While holding that position in Namibia, Abrahams saw the apartheid regime tumble in his home country. It was a momentous occasion that caused him to look back over years of struggle he experienced firsthand and breathe a momentary sigh of relief.
“There was a kind of mantra or chant we used to say: ‘Freedom in our lifetime,’” Abrahams said. “I hung on to that. I believed it passionately.”
Later, Abrahams became the director of missions for the Methodist Church of Southern Africa — a transnational organization representing six African countries and 2.2 million members. Then, in 2003, he rose to the rank of presiding bishop, the highest rank in the organization.

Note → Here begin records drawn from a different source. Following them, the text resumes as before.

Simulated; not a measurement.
{"formula": "C10H17BN4O5", "space_group": "P2_1", "property": "band gap", "method": {"name": "HSE06, without phonons or spin–orbit coupling, but for the values that name the coupling", "program": "dft", "known_error": "In our tests on crystals of molecules or rare-gas atoms, HSE06's gap was 2 to 4.6 eV narrower than our G₀W₀'s and 3.8 narrower than one measured band gap, though 0.3 above one edge of absorption."}, "notes": ["Coordinates of k are in the reciprocal axes of the conventional cell."], "structure": {"cell": {"a": 6.805, "b": 7.914, "c": 11.763, "beta": 93.96}, "sites": [["C", "2a", 0.0547, 0, 0.3873], ["C", "2a", 0.1086, 0.4194, 0.9574], ["C", "2a", 0.1524, 0.0135, 0.5862], ["C", "2a", 0.1998, 0.0209, 0.4705], ["C", "2a", 0.1881, 0.484, 0.4761], ["C", "2a", 0.2195, 0.6386, 0.2313], ["C", "2a", 0.2633, 0.4433, 0.8731], ["C", "2a", 0.2936, 0.4403, 0.6776], ["C", "2a", 0.3048, 0.6249, 0.8392], ["C", "2a", 0.3981, 0.5981, 0.7257], ["H", "2a", 0.0302, 0.9539, 0.801], ["H", "2a", 0.0801, 0.9992, 0.2976], ["H", "2a", 0.0869, 0.2849, 0.9739], ["H", "2a", 0.1552, 0.9172, 0.1223], ["H", "2a", 0.1643, 0.4779, 0.0374], ["H", "2a", 0.1655, 0.6946, 0.8272], ["H", "2a", 0.2202, 0.3542, 0.2627], ["H", "2a", 0.2352, 0.0253, 0.968], ["H", "2a", 0.2702, 0.0365, 0.7527], ["H", "2a", 0.3509, 0.0397, 0.4514], ["H", "2a", 0.3851, 0.7053, 0.6676], ["H", "2a", 0.4014, 0.3863, 0.9083], ["H", "2a", 0.3935, 0.3537, 0.6383], ["H", "2a", 0.4349, 0.0303, 0.645], ["H", "2a", 0.4071, 0.8268, 0.9212], ["H", "2a", 0.4433, 0.0976, 0.9599], ["H", "2a", 0.446, 0.0702, 0.2551], ["B", "2a", 0.1096, 0.4732, 0.2656], ["O", "2a", 0.0742, 0.9988, 0.0772], ["O", "2a", 0.2036, 0.3611, 0.7674], ["O", "2a", 0.344, 0.0287, 0.917], ["O", "2a", 0.3626, 0.48, 0.4564], ["O", "2a", 0.4304, 0.7032, 0.9238], ["N", "2a", 0.0396, 0.4935, 0.3899], ["N", "2a", 0.1345, 0.4765, 0.5873], ["N", "2a", 0.294, 0.0253, 0.6684], ["N", "2a", 0.2983, 0.7601, 0.2035]], "relaxed_in": "r²SCAN+rVV10", "starting_structure": "a measured one from the Crystallography Open Database"}, "values": {"band_gap_eV": 4.69, "gap_type": "direct", "valence_top_at": "zone-boundary point k = (0.5, 0, 0)", "conduction_bottom_at": "zone-boundary point k = (0.5, 0, 0)", "least_direct_gap_eV": 4.69, "band_gap_with_spin_orbit_eV": 4.69}, "ground_state": {"method": "r²SCAN+rVV10", "program": "dft", "energy_above_hull_meV_per_atom": 252, "band_gap_eV": 3.76, "magnetic_order": "none"}, "notes_on_the_results": {"notes": ["The conduction bands are as low at the zone-boundary point k = (0.5, 0, −0.5), to within 0.01 eV.", "Spin–orbit coupling doesn't change the gap in r²SCAN on this structure, and so is taken not to change HSE06's.", "The remaining notes are on the crystal's structure and ground state.", "Its volume ends 6% smaller than in the measured structure from which it began. The calculation leaves out thermal and zero-point expansion."]}, "run_times": {"this_property": ["HSE06 single point with band energies (74 atoms, 12 k-points, bands at 7 k-points): 1.7 min on 16 vCPUs (Intel Xeon).", "r²SCAN single point, 2 runs (74 atoms): 11 s (18 k-points) and 49 s (72 k-points) on 16 vCPUs (Intel Xeon).", "r²SCAN single point with band energies, 2 runs (74 atoms, 18 k-points): 52 s (bands at 44 k-points) and 86 s (bands at 70 k-points) on 16 vCPUs (Intel Xeon).", "r²SCAN+SOC single point with band energies (74 atoms, 18 k-points, with a search for the band edges over many further k-points): 5.7 min on 16 vCPUs (Intel Xeon).", "Together these used 2.8 vCPU-hours.", "Of these, the runs added for a study of the band edges with spin–orbit coupling (methods run: r²SCAN, r²SCAN+SOC) used 2.4 vCPU-hours.", "A calculation may also rest on runs that weren't added for it."]}}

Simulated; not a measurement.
{"formula": "HgCd2SeS2", "space_group": "Cmc2_1", "property": "second-order optical susceptibility", "method": {"name": "r²SCAN perturbation theory to third order, for the electrons at low frequency with the ions held, on the structure from r²SCAN+rVV10", "program": "The DFT code, with our own scripts for the figures over directions", "known_error": "In our tests on CdTe, ZnGeP₂, GaAs and ZnO, whose gaps in r²SCAN are under 1.5 eV, the largest entries were 1.2, 1.2, 1.35 and 3.2 times those measured with infrared light (ZnO's by Zu et al., arXiv:2304.14532), and a smaller entry was far rougher."}, "notes": ["The response has local fields but no excitons, and keeps r²SCAN's own gap, which is about 0.9 eV on its k-mesh, though a mesh can miss the band edges.", "d is half of χ⁽²⁾, in Voigt's notation with x, y and z along a, b and c. Symmetry, and Kleinman's at low frequency, gives the entries that aren't listed, and all change sign in the inverted crystal.", "A powder's d is Kurtz and Perry's root mean square over orientations, which ignores phase matching. The largest d is a size, without its sign.", "The tests that give the known error had no compound of Hg.", "The values leave out spin–orbit coupling.", "The remaining notes are on the crystal's structure and ground state.", "Without spin–orbit coupling, a narrow gap in r²SCAN+rVV10 of a compound of Sb, Te, Hg or Tl can be too wide as well as too narrow."], "structure": {"cell": {"a": 12.623, "b": 7.278, "c": 6.87}, "sites": [["Hg", "4a", 0, 0.1774, 0], ["Cd", "8b", 0.1722, 0.3383, 0.4831], ["Se", "4a", 0, 0.1718, 0.6115], ["S", "8b", 0.1696, 0.3363, 0.114]], "relaxed_in": "r²SCAN+rVV10", "starting_structure": "a calculated one from the Alexandria database"}, "values": {"powder_d_pm_per_V": 20.1, "largest_d_with_pump_and_harmonic_polarised_alike_pm_per_V": 35.7, "light_polarised_for_that_d": "along c", "d_pm_per_V": {"d33": -35.7, "d32": 19.0, "d31": 18.5}, "refractive_indices_for_light_polarised": {"along a": 2.601, "along b": 2.601, "along c": 2.622}, "miller_ratio_pm_per_V": 0.103}, "ground_state": {"method": "r²SCAN+rVV10", "program": "dft", "energy_above_hull_meV_per_atom": 29, "magnetic_order": "none"}, "notes_on_the_results": {"notes": ["Miller's ratio is the powder's d over the cube of the mean linear susceptibility. The run bounds its own numerical error at 0.03 pm/V in an entry of d."]}, "run_times": {"this_property": ["r²SCAN DFPT Raman tensors and χ⁽²⁾ with their ground state (12 atoms, 4×4×4 k-mesh, 6×6×6 k-mesh for the density and further k-points of its own for the field's response): 16 min on 16 vCPUs (AMD EPYC)."]}}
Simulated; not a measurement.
{"formula": "Ba2MoO3F4", "space_group": "Cc", "property": "electronic permittivity and Born charges", "method": {"name": "HSE06 perturbation theory, with the ions held, on the structure from r²SCAN", "program": "dft", "known_error": "In our tests of HSE06 on 19 crystals without moments, the electronic permittivity was typically 2% from the measured one, and at worst 35% too low."}, "notes": ["The indices and the reflectance, at normal incidence, hold well below the gap and above the vibrations, and the polarisability is by Clausius and Mossotti's relation. A single permittivity is a mean over directions, and the single index and the reflectance follow from the mean electronic permittivity. The principal indices are listed lowest first, and the birefringence is their spread.", "Tensors have x along a and y in the plane of a and b, and a Born tensor is that of the atom at its site's listed position, with a row for each direction of the field. An element's sites are numbered in the structure's order.", "The structure's stability wasn't tested in HSE06.", "The remaining notes are on the crystal's structure and ground state.", "In a wide-gap oxide of Ti, V, Nb, Ta, Mo or W, the gap in r²SCAN is typically 0 to 15% below the measured edge of absorption, by our tests."], "values": {"electronic_permittivity": 2.97, "refractive_index": 1.72, "principal_refractive_indices": [1.661, 1.683, 1.817], "birefringence": 0.156, "reflectance_below_the_gap": 0.07, "electronic_polarisability_Å3_per_formula_unit": 14.8, "electronic_permittivity_tensor": [[3.02, 0, -0.23], [0, 2.76, 0], [-0.23, 0, 3.12]], "born_charges_e": [{"site": "Ba1", "mean": 2.77, "tensor": [[2.69, -0.3, -0.12], [-0.35, 2.84, -0.05], [-0.14, 0.14, 2.79]]}, {"site": "Ba2", "mean": 2.71, "tensor": [[2.73, -0.28, 0.25], [-0.16, 2.77, 0.17], [0.26, 0.07, 2.61]]}, {"site": "Mo", "mean": 5.69, "tensor": [[6.08, -0.95, -1.74], [-0.12, 4.12, -0.24], [-1.77, 0.57, 6.85]]}, {"site": "O1", "mean": -1.53, "tensor": [[-2.25, 0.32, -0.54], [0.38, -1.1, 0.31], [-0.48, 0.34, -1.25]]}, {"site": "O2", "mean": -1.69, "tensor": [[-1.23, 0.54, -0.27], [0.43, -2.05, 0.7], [-0.33, 0.75, -1.8]]}, {"site": "O3", "mean": -2.55, "tensor": [[-2.71, -0.27, 2.53], [-0.37, -1.03, 0.64], [2.52, 0.56, -3.91]]}, {"site": "F1", "mean": -1.34, "tensor": [[-1.28, -0.1, -0.11], [-0.08, -1.43, -0.02], [-0.14, -0.03, -1.31]]}, {"site": "F2", "mean": -1.36, "tensor": [[-1.77, 0.34, -0.19], [0.31, -1.11, 0.25], [-0.09, 0.32, -1.19]]}, {"site": "F3", "mean": -1.38, "tensor": [[-1.25, 0.08, 0.02], [0.07, -1.28, -0.18], [0.07, -0.16, -1.62]]}, {"site": "F4", "mean": -1.31, "tensor": [[-1.01, -0.23, 0.16], [-0.23, -1.75, -0.47], [0.1, -0.53, -1.18]]}]}, "structure": {"cell": {"a": 11.421, "b": 9.428, "c": 7.198, "beta": 126.12}, "sites": [["Ba", "4a", 0, 0.1163, 0], ["Ba", "4a", 0.2072, 0.3214, 0.6803], ["Mo", "4a", 0.3839, 0.0343, 0.5581], ["O", "4a", 0.0587, 0.4085, 0.1787], ["O", "4a", 0.2834, 0.1823, 0.394], ["O", "4a", 0.3688, 0.061, 0.795], ["F", "4a", 0.0011, 0.1519, 0.3771], ["F", "4a", 0.1858, 0.0817, 0.8896], ["F", "4a", 0.3176, 0.464, 0.059], ["F", "4a", 0.4613, 0.1675, 0.1899]], "relaxed_in": "r²SCAN", "starting_structure": "a calculated one from the Materials Project"}, "ground_state": {"method": "r²SCAN", "program": "dft", "energy_above_hull_meV_per_atom": 0, "magnetic_order": "none"}, "run_times": {"this_property": ["HSE06 single point (20 atoms, 2×2×2 k-mesh): 10 s on 16 vCPUs (AMD EPYC).", "HSE06 DFPT permittivity and Born charges with their ground state (20 atoms, 2×2×2 k-mesh, further k-points of its own for the field's response): 35 s on 16 vCPUs (AMD EPYC).", "Together these used 12 vCPU-minutes."]}}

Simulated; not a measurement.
{"formula": "Cs2Pt3USe6", "space_group": "Fmmm", "property": "band gap", "method": {"name": "HSE06, without phonons or spin–orbit coupling", "program": "dft", "known_error": "We have no test on such magnets, and in our tests on four magnetic dioxides of actinides HSE06 missed the measured gap by 0.3 eV on average."}, "notes": ["The least direct gap is taken within one spin.", "HSE06's band edges were sought on its k-mesh, at points where the ground state's bands lie at or near their edges, and where its own levels pointed to a narrower gap. So a place that symmetry doesn't fix is usually taken from those bands, and is only rough.", "Spin–orbit coupling, which is left out, splits a partly filled f shell, and may change this gap markedly.", "Coordinates of k are in the reciprocal axes of the conventional cell.", "The remaining notes are on the crystal's structure and ground state.", "A partly filled 5f shell has several states in r²SCAN, and a calculation can end in one that is up to 0.1 eV per atom above the lowest, with another gap and another ranking of the magnetic orders.", "The ground state's moments on uranium are the spins alone, without the orbital moments that spin–orbit coupling brings. The real moments on uranium, and their order, may be quite different, or they may vanish.", "r²SCAN puts the filled 5f levels of uranium too high and the empty ones too low, so the real gap may be much wider than r²SCAN's.", "r²SCAN+rVV10 can choose the wrong magnetic order, or give one to a crystal that really has none."], "caution": "The crystal's structure or ground state is in some doubt; see the notes after the results.", "values": {"band_gap_eV": 1.76, "gap_type": "between opposite spins", "valence_top_at": "near k = (0.34, 0.03, 1)", "conduction_bottom_at": "near k = (0.34, 0.03, 1)", "least_direct_gap_eV": 1.82, "least_direct_gap_at": "near k = (0.34, 0.03, 1)", "band_gap_with_spin_orbit_eV": null}, "structure": {"cell": {"a": 10.106, "b": 15.452, "c": 17.65}, "sites": [["Cs", "8f", 0.25, 0.25, 0.25], ["Cs", "8h", 0, 0.1857, 0], ["Pt", "8g", 0.3333, 0, 0], ["Pt", "16n", 0.1669, 0, 0.1618], ["U", "8i", 0, 0, 0.3324], ["Se", "16m", 0, 0.1086, 0.1994], ["Se", "32p", 0.191, 0.1105, 0.4004]], "relaxed_in": "r²SCAN+rVV10", "starting_structure": "a measured one from the Crystallography Open Database"}, "ground_state": {"method": "r²SCAN+rVV10", "program": "dft", "energy_above_hull_meV_per_atom": 0, "band_gap_eV": 0.41, "band_gap_with_spin_orbit_eV": 0.39, "magnetic_order": "ferromagnetic", "kind_of_order_is_decided_in_this_method": false}, "notes_on_the_results": {"notes": ["The valence top is in the minority spin, and the conduction bottom in the other.", "HSE06 with spin–orbit coupling isn't set up here for magnets. The change that the coupling makes in r²SCAN+rVV10 would leave a gap of 1.74 eV, but what it does to this partly filled shell there needn't hold in HSE06.", "The remaining notes are on the crystal's structure and ground state.", "The magnetic order is undecided, since the lowest states are too close to rank with confidence.", "The gap depends on the order: in r²SCAN+rVV10 and on the same k-points, another state, with opposed spins and no net moment, has a gap that is 0.18 eV wider.", "The ground state's band edges weren't searched for again with spin–orbit coupling, so its gap with that may be too wide."]}, "run_times": {"this_property": ["HSE06 single point with band energies, 2 runs (24 atoms, 16 k-points, bands at 4 k-points, spin-polarised): 12 to 13 min each on 32 vCPUs (AMD EPYC).", "PBEsol+U single point, 2 runs (24 atoms, 4 k-points, spin-polarised): 33 to 53 s each on 4 vCPUs (AMD EPYC).", "PBEsol+U search for the lowest filling of the orbitals (24 atoms, 4 k-points, spin-polarised, light settings): 4.4 min on 4 vCPUs (AMD EPYC).", "Together these used 13 vCPU-hours."]}}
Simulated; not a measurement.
{"formula": "AgCl", "space_group": "Fm-3m", "property": "relaxed structure and ground state", "method": {"name": "rVV10", "program": "VASP 6.6.1", "in_general": "The crystal is relaxed with density functional theory in VASP, a plane-wave PAW code, using rVV10, a nonlocal van der Waals functional, with spin. DFT starts from a learned potential's guess (PET-MAD or PET-OMat) where that lies near the starting structure, and from the starting structure too where the guess goes far. A few collinear magnetic orders are tried wherever a moment survives, and the relaxation keeps the starting symmetry unless such an order lowers it. All this is at 0 K, for perfectly ordered crystals, without zero-point energy, spin–orbit coupling or a Hubbard U. VASP gives the energies, forces and stresses, and our own optimiser moves the atoms and the cell, with the stress corrected for the finite cutoff."}, "structure": {"cell": {"a": 5.592}, "sites": [["Ag", "4a", 0, 0, 0], ["Cl", "4b", 0.5, 0.5, 0.5]], "relaxed_in": "rVV10", "starting_structure": "a measured one from the Crystallography Open Database", "before_relaxation": {"space_group": "Fm-3m", "cell": {"a": 5.546}, "sites": [["Ag", "4a", 0, 0, 0], ["Cl", "4b", 0.5, 0.5, 0.5]]}}, "values": {"volume_Å3_per_atom": 21.85, "density_g_per_cm3": 5.44, "formation_energy_eV_per_atom": -0.599, "band_gap_eV": 0.74, "least_direct_gap_eV": 2.75, "magnetic_order": "none"}, "measured": ["Measured at an unlisted temperature: a = 5.546 Å (Hull and Keen, Physical Review B, 1999; COD 9011666). The relaxed volume is 2.5% larger."], "notes_on_the_results": {"notes": ["Relaxed AgCl: space group Fm-3m, 2 atoms in the primitive cell, 21.85 Å³ per atom, 5.44 g/cm³", "Neighbours: Ag has 6 Cl at 2.80 Å [AgCl₆ octahedron]. Cl has 6 Ag at 2.80 Å. The shortest Ag–Ag distance is 3.95 Å.", "Formation energy: −0.599 eV per atom, from fcc Ag (space group Fm-3m) and Cl₂ molecules.", "Magnetism: no moments. No lower state came from starting with parallel or opposed spins.", "Band gap (rVV10): 0.74 eV, indirect, from L to Γ. The least direct gap is 2.75 eV, at a point near k = (0.1, 0.1, 0). Here k is in the reciprocal axes of the conventional cell."]}, "run_times": {"this_calculation": ["VASP, rVV10 single point, 5 runs: from 10 s (2 atoms, 6×6×6 k-mesh, light settings) to 35 s (4 atoms, 108 k-points, spin-polarised, light settings) on 16 vCPUs (AMD EPYC), summing to 83 s.", "The learned potential PET-OMat, finite-difference Hessian to precondition DFT's relaxation (2 atoms): 8 s on 4 vCPUs (AMD EPYC).", "VASP, rVV10 relaxation (2 atoms, 6×6×6 k-mesh, 3 steps): 64 s on 16 vCPUs (AMD EPYC).", "VASP, rVV10 single point with band energies (2 atoms, 432 k-points, bands at 154 k-points): 31 s on 16 vCPUs (AMD EPYC).", "Together these used 48 vCPU-minutes."]}}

As with most social change, the victories are often fleeting, and there’s always more to be done. Abrahams believes the footprint of apartheid is still noticeable in the Methodist churches across South Africa, and other forms of injustice and discrimination still permeate Methodist churches in every corner of the globe. He said he’d like to work toward greater inclusion of persons with handicaps, the poor, women and youth in the Methodist church. He also wants to advocate for the rights of people with HIV and AIDS.
From his desk in Lake Junaluska, Abrahams has already noticed a glaring difference between the United Methodist Church, the denomination that predominates in the United States, and the Methodist churches in South Africa. Although both are part of the same worldwide Methodist association, in the United States homosexuality is considered at odds with the religion, and in South Africa, it is accepted.
“What a person’s sexual preference is, is up to them,” Abrahams said. “I believe passionately that the church needs to be an inclusive organization.”
However, Abrahams also said he respects the local doctrine and knows from experience that change within society, and within the Methodist church, can take time to materialize. Furthermore, Abrahams’ role is not one that allows him to make changes at the drop of a hat. The World Methodist Council is more like a United Nations of the various denominations worldwide, with Abrahams as the secretary general.
Although he assumes that when the church’s leadership voted him into his current position, it was a vote for inclusivity and progress for the Methodists, he also understands the challenges. But during his five-year term as spiritual leader he hopes he can at least point the ship in the right direction.
“My metaphor for the church is that it is like a super tanker,” Abrahams said. “It takes such a long time to turn it about.”